Batchelor frames his practice as “painting with code and coding with paint,” developing custom programs that ingest brushstrokes and transform them into moving fields of particles and textures, allowing images to shift between digital and physical states. He aims to make the computer behave like paint and paint behave like a computer, creating a dialogue where each medium takes on qualities of the other. To achieve this, he develops custom C++ OpenGL programs that transform live video feeds of paint into generative compositions. The process merges the tactility of brushstrokes with procedural logic, producing works that unfold unpredictably. His abstractions draw on liminal spaces, memory, and the subconscious, creating forms that hover between the vivid and the distant. His systems are built for improvisation, encouraging chance and variation, and he treats the screen as a living environment where gestures and algorithms interact, closer to organisms in motion than fixed images. 

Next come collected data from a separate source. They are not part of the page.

First-principles data

Q: What does MACE-MPA-0 (machine-learned potential) give for a Cu2Sb-type manganese aluminum germanide(100) slab (3.8 Å thick film)?
A: The surface energy σ is 1.31 J/m2.

Task: estimate the B3LYP result for the (11-20) surface of rhombohedral Al4C3 (space group R-3m) (8.3 Å film).
Answer: electron affinity (EA) 3.10 eV

Q: What does DFT-PBEsol give for an ordered PbTe$_{0.5}$S$_{0.5}$(11$\bar{2}$0) slab (space group R$\bar{3}$m) (8.7 Å thick film)?
A: The electron affinity (EA) is 3.67 eV.

Q: What does DFT (r2SCAN) give for the (100) surface of Hf2Al3 (space group Fdd2) (4.7 Å film)?
A: The E$_{vac}$ − E$_F$ is 4.41 eV.

Task: estimate the DFT-PBEsol result for Lu4O3S3 (space group Pm).
Answer: atomic volume 17.4 Å^3/atom

Q: What does DFT-PBEsol give for a SnLi$_2$N$_2$(10$\bar{1}$1) slab (space group P$\bar{3}$m1) (10.0 Å thick film)?
A: The calculated energy band gap is 0.78 eV.

Task: estimate the MACE-MPA-0 (machine-learned potential) result for Mg substituting for Ag in AgSbTe2 (space group R-3m) (1 in 7).
Answer: energy of substitution -1.15 eV

Q: What does vdW-DF-cx give for Pt$_3$PdGe$_2$Si$_2$ (space group Pm)?
A: The calculated energy band gap is 0.00 eV.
{"formula": "Fe2Co5Ni2Pd3", "sg": "#12", "xc": "HSE06", "remark": "doubtful: it includes the strain energy of another functional's geometry", "mixing energy relative to Fe2Co5Ni5 and Fe2Co5Pd5 in the C2/m structure [meV/atom]": 13.30}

Computed values

| crystal | symmetry | system | theory | remark | result |
|---|---|---|---|---|---|
| TiMnRuAl | F-43m | Zn substituting for Mn, 1 in 8 | r2SCAN+rVV10 | doubtful | density of states within about 0.4 eV of the Fermi level 0.702 states/eV per atom; spin polarisation near the Fermi level -25.92 %; net spin moment of the cell 21.37 μB; largest spin moment on one atom 3.604 μB |
| Nb<sub>3</sub>B<sub>2</sub> | P4/mbm, #127 | boron-site sulfur, 1-in-12 replacement | PBEsol | - | density of states within about 0.4 eV of the Fermi level 0.307 states/eV per atom |
| CaAuZn<sub>2</sub>Ge | I4mm, #107 | neutral zinc monovacancy, simulation box of 25 atoms | PBEsol | - | density of states within about 0.4 eV of the Fermi level 0.392 states/eV per atom |
| MgIn<sub>8</sub> | I4/mmm, #139 | - | PBEsol | doubtful | density of states within about 0.4 eV of the Fermi level 0.464 states/eV per atom |
| La<sub>4</sub>SbN<sub>2</sub> | P2<sub>1</sub>/m, #11 | - | r2SCAN+SOC | - | density of states within about 0.4 eV of the Fermi level 0.587 states/eV per atom |
| Nb4InSiC2 | P-6m2, no. 187 | neutral V_In defect, simulation box of 32 atoms | PBEsol | - | density of states within about 0.4 eV of the Fermi level 0.501 states/eV per atom |
| Ag4Sc4Cd3InAl4 | Immm | - | r2SCAN | - | density of states within about 0.4 eV of the Fermi level 0.618 states/eV per atom; energy of mixing from AgScInAl and AgScCdAl in the Pmmm structure 2.848 meV/atom |
| Hf<sub>5</sub>Te<sub>4</sub> | I4/m, #87 | hafnium-site scandium (13-fold site), 1-in-15 replacement | HSE06 | - | density of states within about 0.4 eV of the Fermi level 0.480 states/eV per atom |
| ScCo<sub>2</sub>C | P6<sub>2</sub>22, #180 | - | GAM | - | density of states within about 0.4 eV of the Fermi level 0.879 states/eV per atom |
| Hf<sub>3</sub>S<sub>2</sub>Te<sub>4</sub> | P3m1, #156 | tellurium-site arsenic (site 1 of 4), 1-in-16 replacement | HSE06+D3(BJ) | - | density of states within about 0.4 eV of the Fermi level 0.118 states/eV per atom |
| Ti<sub>2</sub>Ta<sub>2</sub>C<sub>3</sub> | P-1, #2 | tantalum-site scandium, 1-in-8 replacement | PBEsol | - | density of states within about 0.4 eV of the Fermi level 0.328 states/eV per atom |
| Zr10FeSb5 | C2 | Ti substituting for Zr (6-fold site), 1 in 20 | r2SCAN | - | density of states within about 0.4 eV of the Fermi level 0.714 states/eV per atom; spin polarisation near the Fermi level -3.30 %; net spin moment of the cell 5.41 μB; largest spin moment on one atom 2.596 μB |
Computed values

crystal & symmetry & case & theory & result & experiment \\
\hline
FeV$_2$TeSe$_5$ & Cm & - & rVV10 & magnetic moment 0.2 μB per atom & - \\
C$_{10}$H$_8$I$_2$N$_2$Pt & C2/c & at 2 GPa & HSE06+D3 & average volume per atom 12 Å3/atom & C10H8I2N2Pt (C2/c) at ambient pressure: volume = 13.24 Å³/atom (295 K, diffraction) \\
Cd$_3$STe$_2$ & Imm2 & - & HSE06 & computed bandgap 1.5 eV & - \\
RhTeCl & C2/m & - & rev-vdW-DF2 & computed smallest direct gap 0.702 eV & band gap = 0.7 eV (295 K, transmission EELS excitation onset) \\
In$_5$BP$_3$Sb$_3$ & P3m1 & - & PBEsol & C$_{44}$ 22.20 GPa; Poisson's ratio (Hill) 0.293; H$_V$ (empirical estimate) 4.127 GPa; longitudinal wave velocity of the polycrystalline aggregate 4.186 km/s; polycrystalline transverse sound velocity 2.264 km/s; Debye temperature from elastic constants 250.5 K & - \\
Pt$_3$SiGe$_4$ & Pm & - & PET-OMat-S (machine-learned potential) & lowest optical-branch frequency at the BZ center (negative for an imaginary mode) 48.11 cm^-1 & - \\
C$_6$H$_8$As$_2$O$_4$S & P2$_1$/m & - & r2SCAN+D4 & enthalpy of formation -0.3 eV per atom & - \\
In$_3$Co$_3$V$_2$O$_{14}$ & Cm & - & PBE+U & cell length a 10.70 Å; b-axis lattice constant 17.29 Å; unit-cell parameter c 3.405 Å; lattice parameter β (conventional cell) 90.10 ° & - \\
GeSnC & Ima2 & at 9 GPa & LDA & computed bandgap 0.0 eV & - \\
Mo$_2$W$_5$ & R$\bar{3}$m & - & EAM (force field) & C$_{44}$ 149.2 GPa; Poisson's ratio (Hill) 0.285; longitudinal wave velocity of the polycrystalline aggregate 5.438 km/s; polycrystalline transverse sound velocity 2.982 km/s; Debye temperature from elastic constants 393.7 K & - \\
Hf$_3$Nb$_2$N$_5$ & C2/m & - & PET-OMAD-S (machine-learned potential) & average volume per atom 11 Å3/atom & - \\
chromium titanium aluminum carbide & P6$_3$/mmc & +3.38% shear strain between [11-20] and [0001] & PBEsol & magnetic moment 0.2 μB per atom & - \\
Computed values

Crystal; Space group; System; Theory; Remark; Result
Ti2VMoN2; Imm2; (100) surface, 4.0 Å film; LDA; -; DOS within ~0.2 eV of EF 0.906 states/eV per atom
dibarium nitride (Ba₂N); R-3m, #166; (11-20) face, 6.0 Å film; PBEsol; -; DOS within ~0.2 eV of EF 0.539 states/eV per atom
6R-tantalum diselenide; -; nanosheet, 2 layers; r2SCAN; -; DOS within ~0.2 eV of EF 0.649 states/eV per atom
ordered Hf₀.₅Ti₀.₅Se₂; C2/m, #12; nanosheet, 3 layers; PBE+D3(BJ); doubtful; DOS within ~0.2 eV of EF 0.172 states/eV per atom
fluorite-type Al₂Cu; -; -; PBEsol; -; "DOS within ~0.2 eV of EF 0.280 states/eV per atom; average Fermi velocity 11.39 10⁵ m/s"
YPt₂Si₂; P4/nmm, #129; -; rev-vdW-DF2; -; DOS within ~0.2 eV of EF 0.495 states/eV per atom
(11-20)-oriented CoNiSi₄ surface; R-3m, #166; 3.8 Å film; PBE; -; DOS within ~0.2 eV of EF 0.499 states/eV per atom
(001)-oriented ε-dititanium nitride surface; P4₂/mnm, #136; 6.1 Å film; r2SCAN; -; DOS within ~0.2 eV of EF 0.943 states/eV per atom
Simulation summary

unsupported 8-cation-layer ZrO2 (011) slab cleaved from the monoclinic P21/c phase, peroxide-type oxygen adsorption on both sides, 1 O per side per 38 Å² cell by r2SCAN+rVV10 (remark: not checked against measurements) => effective coordination number (ECN) in cation layer 1 from the surface, top and bottom averaged 5.9, effective coordination number (ECN) in cation layer 2 from the surface, top and bottom averaged 6.3, effective coordination number (ECN) in cation layer 3 from the surface, top and bottom averaged 6.8, effective coordination number (ECN) in cation layer 4 from the surface, top and bottom averaged 6.7
freestanding (011)-oriented HfO2 thin film 8 cation layers thick, cut from the ferroelectric orthorhombic Pca2_1 phase, polar axis [001], 37 Å² surface cell with 1 × (N substituted for O on the P+ surface, H⁺ adsorbed on the P− surface) by r2SCAN+rVV10 (remark: not checked against measurements) => effective coordination number in cation layer 1, counted from the positively polarized surface 5.2, effective coordination number in cation layer 2, counted from the positively polarized surface 6.6, effective coordination number in cation layer 3, counted from the positively polarized surface 6.8, effective coordination number in cation layer 4, counted from the positively polarized surface 6.7, effective coordination number in cation layer 5, counted from the positively polarized surface 6.8, effective coordination number in cation layer 6, counted from the positively polarized surface 6.7
a free-standing (010) film of 6 cation layers cut from polar orthorhombic (Pca21) Hf0.5Zr0.5O2, polar axis c, Hf and Zr in alternate planes, with 1 × (O added as a peroxide) on each face per 27 Å² cell by r2SCAN+rVV10 (remark: not checked against measurements) => layer-resolved ECoN, cation layer 1 from the higher-E_vac surface 6.1, layer-resolved ECoN, cation layer 2 from the higher-E_vac surface 6.2, layer-resolved ECoN, cation layer 3 from the higher-E_vac surface 6.8, layer-resolved ECoN, cation layer 4 from the higher-E_vac surface 6.8, layer-resolved ECoN, cation layer 5 from the higher-E_vac surface 6.1, layer-resolved ECoN, cation layer 6 from the higher-E_vac surface 5.9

Calculated properties

PBEsol, at 300 K with vibrations, on the crystal relaxed again in that run on AuGa2 (Fm-3m) finished: cell volume per atom = 19.0 Å3/atom [measured: volume 18.57 Å³/atom (diffraction)]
atomic Cl adsorbed on Ru(0001) was studied in RPBE//rev-vdW-DF2 (remark: the same calculation in rev-vdW-DF2 missed its lab check), where its adsorption energy ΔE_ads (exothermic negative) equals -3.39 eV and its formation energy ΔEf with respect to gaseous HCl and H2 equals -1.19 eV.
GaEt3 adsorbed on hydroxylated α-Al2O3(0001), with 15.3 bridging OH per nm² (coverage 0.73 per nm², intact) was studied in ωB97M-V//r2SCAN+rVV10 (remark: not checked against measurements), where its adsorbate binding energy Eb (more negative = stronger binding) equals -1.33 eV.
Within r2SCAN+rVV10//rev-vdW-DF2, ScI3(ads) on the mixed Sc–Si termination of ScSi(010) (unit cell edges c < a < b) (remark: the same calculation in rev-vdW-DF2 missed its lab check) is found to have an adsorption energy ΔE_ads (exothermic negative) of -4.43 eV and a formation energy w.r.t. Sc(s) + HI(g) + H2(g) of -8.74 eV.
the NF3/monoclinic ZrO2(-111) adsorption system, bare surface (coverage 0.75 per nm², intact) was studied in rev-vdW-DF2//r2SCAN+rVV10 (remark: not checked against measurements; at best metastable, as a reacted form is lower in r2SCAN+rVV10), where its adsorbate binding energy Eb (more negative = stronger binding) equals -0.33 eV.
AlEt3 adsorbed on a free monolayer of WSe2 (coverage 0.66 per nm², intact) was studied in rev-vdW-DF2//r2SCAN+rVV10 (remark: not checked against measurements; counts from the monomer, though the vapour can be largely dimers), where its adsorbate binding energy Eb (more negative = stronger binding) equals -0.70 eV.
Within rev-vdW-DF2, MoOF4* on Mo(321) (remark: this method missed its lab check; some starts fell apart, so it may be short-lived) is found to have an adsorption energy ΔE_ads (exothermic negative) of -4.41 eV and a formation energy taking Mo(s), HF(g), H2O(g) and H2(g) as the reference states of -5.66 eV.
Within HSE06-D3//r2SCAN+rVV10, Ta(NMe2)5 adsorbed on 4H-SiC(0001), with one OH on each top Si atom (coverage 1.02 per nm², intact) (remark: not checked against measurements; an idealized termination) is found to have an adsorbate binding energy Eb (more negative = stronger binding) of -0.84 eV.
CF2 adsorbed on Ge(100)-(2×1), with one H on each dimer atom (coverage 0.78 per nm², intact) was studied in ωB97M-V//r2SCAN+rVV10 (remark: not checked against measurements; at best metastable, as a reacted form is lower in r2SCAN+rVV10), where its adsorbate binding energy Eb (more negative = stronger binding) equals 0.36 eV.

Q: What does optB88-vdW//r²SCAN+rVV10 give for the reaction [C4H10O2Si]H* + Hf(NMe2)4 → [C4H10O2Si]Hf(NMe2)3* + HNMe2 (Hf(NMe2)4 = tetrakis(dimethylamido)hafnium) at a full inhibitor layer of butyltrihydroxysilane (bound by Si(nBu)(OH)3 + H* → SiC4H11O2* + H2O; 2.8 per nm²), less one molecule per cell, on amorphous SiO2 with 4.1 OH per nm² (1.45 nm² cell) (remark: not checked against measurements; from a constrained structure, not a true saddle; one patch of a glass that a learned potential made; the slab has a lower form)?
A: The TS energy relative to separated reactants is -1.40 eV and the activation barrier relative to the adsorbed state is -0.14 eV.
When CsTmW2O8 [P-3m1] is calculated with the study of doping limits (r2SCAN, against HSE06's band edges), the p-type doping limit above the valence-band top is 2.48 eV.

Simulation summary

amorphous-phase InGaZnO$_{4}$, Zn atom (bonded to 4 O; 3.25 Å from the defect) at an O vacancy holding one H (charge +1; as H on metal; the missing O was bonded to 1 Ga and 2 Zn; nearest metals Ga at 1.7 Å, Zn at 2.2 Å, Zn at 2.3 Å, Ga at 3.2 Å and Ga at 3.4 Å) by LAK on r2SCAN geometries (remark: such values missed their lab check; a learned potential made the glass) => quadrupole coupling C_Q of ⁶⁷Zn 17.7 MHz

tetragonal scheelite bismuth vanadate (I4₁/a, #88) | G0W0 from r²SCAN | calculated band gap by G0W0 3.45 eV
TlZn2Ga3S8 (P-4) | G0W0 from r²SCAN | calculated band gap by G0W0 3.04 eV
First-principles data

| crystal | symmetry | functional | remark | top optical phonon [cm-1] | experiment |
|---|---|---|---|---|---|
| CuSeCN | P63mc | DFT-r2SCAN | without LO-TO splitting | 2191 | - |
| bismuth tin sulfide (Bi2SnS4) | R-3m | r2SCAN+rVV10 | without LO-TO splitting | 264 | - |
| Hg2P2Se6 | P-1 | r2SCAN+rVV10 | without LO-TO splitting | 466 | - |
| SbAsO3 | P21 | r2SCAN+rVV10 | without LO-TO splitting | 780 | - |
| STe | P3221 | r2SCAN+D4 | without LO-TO splitting | 303 | - |
| thallium hafnium selenide (Tl2HfSe3) | C2/m | r2SCAN+rVV10 | without LO-TO splitting | 195 | - |
| LiTaO3 | R-3c | DFT-HSE06 | without LO-TO splitting | 931 | - |
| ZnGa2SiP4 | I-42m | r2SCAN+rVV10 | without LO-TO splitting | 478 | - |
| B6CaHg2O12 | C2 | DFT-HSE06 | without LO-TO splitting | 1600 | - |
| chalcopyrite ZnSnP2 | I-42d | DFT-r2SCAN | without LO-TO splitting | 356 | - |
| B2BeO6Th | C2/c | DFT-r2SCAN | without LO-TO splitting | 1380 | - |
| NbPO5 | P2/m | DFT-r2SCAN | without LO-TO splitting | 1272 | - |
| LiO5SiU | Cc | PBEsol+U | without LO-TO splitting | 967 | - |
| Bi2ClCsF6 | Imm2 | r2SCAN+rVV10 | without LO-TO splitting | 452 | - |
| IrKO8S2 | C2/m | DFT-r2SCAN | without LO-TO splitting | 1287 | - |
| cadmium iridium telluride (CdIr2Te4) | Fd-3m | r2SCAN+rVV10 | without LO-TO splitting | 201 | - |
| Ac3BrO4 | Cm | DFT-r2SCAN | without LO-TO splitting | 450 | - |
| CsTl(IO3)2 | R3m | DFT-r2SCAN | without LO-TO splitting | 792 | - |
| sodium aluminum fluoride (Na3AlF6) | Fm-3m | r2SCAN+rVV10 | without LO-TO splitting | 646 | Na3AlF6 (P21/c): highest zone-centre phonon 608 cm⁻¹ (powder, 295 K, ATR infrared) |
| TlBiSe2 | R-3m | DFT-r2SCAN | without LO-TO splitting | 148 | - |
| HLi2O4P | Pmn21 | DFT-r2SCAN | without LO-TO splitting | 3492 | - |
| Rb2CuScBr6 | Fm-3m | DFT-r2SCAN | without LO-TO splitting | 229 | - |
| thenardite-type Cd2O4Si | - | DFT-r2SCAN | without LO-TO splitting | 936 | - |
| NNaO3 | Ama2 | DFT-r2SCAN | without LO-TO splitting | 1495 | NNaO3 (R-3c): highest zone-centre phonon 1384 cm⁻¹ (powder, film, micro-Raman) |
With DFT (PBEsol), we obtain for a neutral vacancy on the Al sublattice (V_Al) (site 5 of 5) in In3Al5N7P in P3m1, #156 (relative to the pure elements, supercell of 48 atoms) a defect formation energy of 0.5 eV. Calculations on a neutral Ti vacancy in Ti2Ta3Ge3 in P63/mcm (32-atom cell, from the pure elements) with PET-MAD-S 1.6 (machine-learned potential) yield a defect formation energy of 2.1 eV. Calculations on a neutral Ni-on-Co antisite defect (Ni_Co) (site 1 of 2) in Co3Ni4Cu in P2/m, #10 (calculated in a cell of 32 atoms) with r2SCAN meta-GGA yield a density of states within about 0.4 eV of the Fermi level of 0.974 states/eV per atom, a spin polarisation near the Fermi level of -74.61 %, a net spin moment of the cell of 32.47 μB and a largest spin moment on one atom of 1.993 μB. Calculations on PdAu2Sn2 in C2/c with DFT (PBEsol) (remark: doubtful) yield a density of states within about 0.2 eV of the Fermi level of 0.348 states/eV per atom. Calculations on Co5Ag3 in Cmmm, #65 with HSE06 hybrid DFT (remark: doubtful: the cells may be in different spin or electronic states, so their differences needn't come from the stated change) yield a density of states within about 0.4 eV of the Fermi level of 0.242 states/eV per atom and a spin polarisation near the Fermi level of -14.42 %. Calculations on a neutral Sb-on-Sn antisite defect (Sb_Sn) in Sc5Sn2Sb in I4/mcm, #140 (relative to the pure elements, supercell of 32 atoms) with HSE06 hybrid DFT (remark: doubtful: it includes the strain energy of another functional's geometry) yield a defect formation energy of -0.5 eV. With PET-MAD-S 1.6 (machine-learned potential), we obtain for Sr3InAlSi2 in Imm2, #44 a bulk modulus of 45 GPa. With DFT (PBEsol), we obtain for the LiCaBi (100) surface in Pnma, #62 (slab thickness = 7.7 Å) an ionization potential of 3.5 eV.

He has collaborated with Samsung and IMAX to adapt his generative painting methods into commercial and immersive formats, and with Aphra Shemza on Shemza.Digital, an interactive project that invites global audiences to contribute to a collective artwork inspired by Anwar Jalal Shemza and which was presented at the Victoria and Albert Museum during London Design Festival in 2021 as part of the museum’s Digital Design Weekend. Batchelor has also led workshops with Art in Flux, Interact Digital Arts, and the Computer Arts Society, guiding participants in creating generative paintings through the combination of traditional and digital tools. Selected exhibitions include Ars Electronica, SIGGRAPH, National Gallery X in London, and Barbican.